Roundabout Theatre Company is a not-for-profit theatre dedicated to providing a nurturing artistic home for theatre artists at all stages of their careers where the widest possible audience can experience their work at affordable prices. Roundabout fulfills its mission each season through the revival of classic plays and musicals; development and production of new works by established playwrights and emerging writers; educational initiatives that enrich the lives of children and adults; and a subscription model and audience outreach programs that cultivate loyal audiences.
Roundabout Theatre Company currently produces at four theatres each of which is designed specifically to enhance the needs of the Roundabout's mission. Off-Broadway, the Harold and Miriam Steinberg Center for Theatre, which houses the Laura Pels Theatre and Black Box Theatre, with its simple sophisticated design is perfectly suited to showcasing new plays. The grandeur of its Broadway home on 42nd Street, American Airlines Theatre, sets the ideal stage for the classics. Roundabout's Studio 54 provides an exciting and intimate Broadway venue for its musical and special event productions. The Stephen Sondheim Theatre offers a state of the art LEED certified Broadway theatre in which to stage major large scale musical revivals. Together these distinctive homes serve to enhance the work on each of its stages.

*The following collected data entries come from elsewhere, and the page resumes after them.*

DFT results

DFT-LDA predicts that polar orthorhombic (Pca21) HfO2 with Al on 6.25% of the cation sites and Ta on 6.25% of the cation sites ((001) film at -2% biaxial strain, one quasi-random Hf28Al2Ta2O64 cell, single domain, axis 1 the long one and 3 along the polarization as counted from fluorite) (remark: not checked against measurements) has a piezoelectric constant d33,f of a clamped film (along its normal) of -2.36 pm/V.
DFT (PBEsol) predicts that Cl on the Co sublattice at the coincidence-site interface of B20 CoSi(001) and O-terminated α-quartz SiO2(0001) (interfacial solute density of one atom per 1.54 nm², 8:7 surface cells in coincidence at 0°, SiO2 side strained by 2.9% and 1.8%) (remark: not checked against measurements; an idealized interface, with no sites tried inside the SiO2; the partner has distorted; the host has moments that may be an artifact; the interface was relaxed in a higher electronic state; the solute relaxes over 1 Å off that site) has a segregation energy from a substitutional site in bulk CoSi (negative if bound) (most stable site) of -6.79 eV.
r²SCAN+rVV10 predicts that HfO2 (T phase, P42/nmc symmetry) (epitaxial constraint: polar phase (111), biaxial strain 0%, orientation chosen by lowest energy for this phase) has a volume per cation site of 32.97 Å³ and a mean in-plane stress (positive if tensile) of 0.0 GPa.
DFT-LDA gives the polar Pca2₁ phase of HfO2 with 6.25 cat.% Mg and compensating vacancies on 3.12% of O sites (film orientation (111), biaxial strain 0%, alloy model: one Hf30Mg2O62 SQS, domain state: single, tensor axes: 1 = long axis, 3 = P direction from the fluorite reference) (remark: not checked against measurements) an elastic constant C11 of 384 GPa, an elastic constant C22 of 393 GPa, an elastic constant C33 of 399 GPa, an elastic constant C23 of 138 GPa, an elastic constant C13 of 126 GPa and an elastic constant C12 of 157 GPa.
scalar-relativistic ωB97M-V predicts that a free pair of neutral aluminum and copper atoms (lowest-lying state found, measured from the free-atom dissociation limit) (remark: not checked against measurements) has an interaction energy (1.1 Å apart) of 34.03 eV, an interaction energy (1.2 Å apart) of 21.62 eV, an interaction energy (1.3 Å apart) of 13.84 eV, an interaction energy (1.4 Å apart) of 8.575 eV, an interaction energy (1.5 Å apart) of 4.977 eV and an interaction energy (1.6 Å apart) of 2.495 eV.
RPBE + transition-state theory with r²SCAN vibrations gives Al3Ti (I4/mmm) (stoichiometric crystal, D022 structure) (remark: the same calculation in r2SCAN missed its lab check on diffusion in compounds) a Arrhenius activation energy at 300 °C of the net-transport (not tracer) diffusivity of Ti (in the basal plane) of 3.90 eV, a log10 of the net-transport (not tracer) diffusivity of Ti in cm²/s at 100 °C (in the basal plane) of -52.7, a log10 of the net-transport (not tracer) diffusivity of Ti in cm²/s at 300 °C (in the basal plane) of -34.3 and a log10 of the net-transport (not tracer) diffusivity of Ti in cm²/s at 400 °C (in the basal plane) of -29.2.
B2GP-PLYP-D3(BJ)//ωB97X-D3(BJ) gives the gas-phase dissociative ionization e⁻ + tBuF → tBu + F⁺ + 2 e⁻ (parent molecule: tert-butyl fluoride) (remark: this method's mean absolute error is over its lab check's limit) a thermochemical threshold energy at 0 K of 22.23 eV.
HSE06 hybrid DFT gives Hf0.5Zr0.5O2 (polar orthorhombic, Pca2_1) with Ca on 3.12% of cation sites and O-site vacancies of which 1.56% of O sites are compensating and 3.12% uncompensated (zero stress, one Zr16Hf15CaO61 special quasirandom structure (SQS)) (remark: not checked against measurements) a calculated band gap (counting any defect levels) of 1.84 eV.
ωB97X-D3(BJ) predicts that gaseous ZnEt2(AsH3) (name: (arsine)diethylzinc) has a Hirshfeld charge on the Zn atom of 0.41 e, a Hirshfeld charge on each ethyl ligand of -0.27 e and a Hirshfeld charge on the arsine ligand of 0.12 e.
HSE06 hybrid DFT gives Mg incorporated on the Al sublattice in corundum (aluminum oxide) (atoms exchanged with reservoirs of the pure elements) (remark: a lower state may be missing; not checked against measurements) a formation energy with Fermi level in mid gap of 1.08 eV, a most stable charge with Fermi level in mid gap of -1 e, a formation energy with Fermi level at valence band top (charge +1) of 4.00 eV, a formation energy with Fermi level at valence band top (charge 0) of 4.44 eV and a formation energy with Fermi level at valence band top (charge -1) of 5.13 eV.
CCSD(T) with measured sublimation enthalpies and rev-vdW-DF2's formation energy of the solid gives the reaction 3 Rh(C2H4)2Cp(g) + 4 SiH3CH3(g) → Rh3Si4(s) + 3 CpH(g) + 8 C2H4(g) + 13/2 H2(g) a reaction enthalpy at 298 K of -1.97 eV.
r²SCAN-D4//ωB97X-D3(BJ) predicts that the gas-phase ligand-exchange reaction Ti(CH3)Cl3 + Si2H6 → TiH(CH3)Cl2 + SiH3SiH2Cl (remark: not checked against measurements; the saddle lies below the separated products) has an activation enthalpy at 298 K (from separated reactants, singlet path) of 111.1 kJ/mol.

American Airlines is the official airline of Roundabout Theatre Company. Roundabout productions are made possible, in part, with public funds from the New York City Department of Cultural Affairs and the New York State Council on the Arts, with the support of Governor Cuomo and the New York State Legislature.
Roundabout Theatre Company’s 2011-2012 season features Marc Camoletti’s Don’t Dress For Dinner starring Ben Daniels, Adam James, Patricia Kalember and Jennifer Tilly, adapted by Robin Hawdon, directed by John Tillinger; Simon Gray’s The Common Pursuit,directed by Moisés Kaufman; Mary Chase’s Harvey starring Jim Parsons, Jessica Hecht & Charles Kimbrough, directed by Scott Ellis. Roundabout’s Tony Award winning production of Anything Goes starring Stephanie J. Block & Joel Grey, directed & choreographed by Kathleen Marshall, is currently playing at the Stephen Sondheim Theatre. The 2011 Tony® Award winning Anything Goeswill set sail on a National Tour at Cleveland’s Playhouse Square in October 2012. Following its opening in Cleveland, Anything Goes will cruise into more than 25 other cities during the 2012/2013 season.
Roundabout Theatre Company’s 2012-2013 season features Rupert Holmes’ The Mystery of Edwin Drood starring Chita Rivera, directed by Scott Ellis; William Inge’s Picnic directed by Sam Gold; Nick Payne’s If There Is I Haven’t Found It Yet directed by Michael Longhurst, with Jake Gyllenhaal; Clifford Odets’ The Big Knife starring Bobby Cannavale, directed by Doug Hughes; Steven Levenson’s The Unavoidable Disappearance of Tom Durnin directed by Scott Ellis.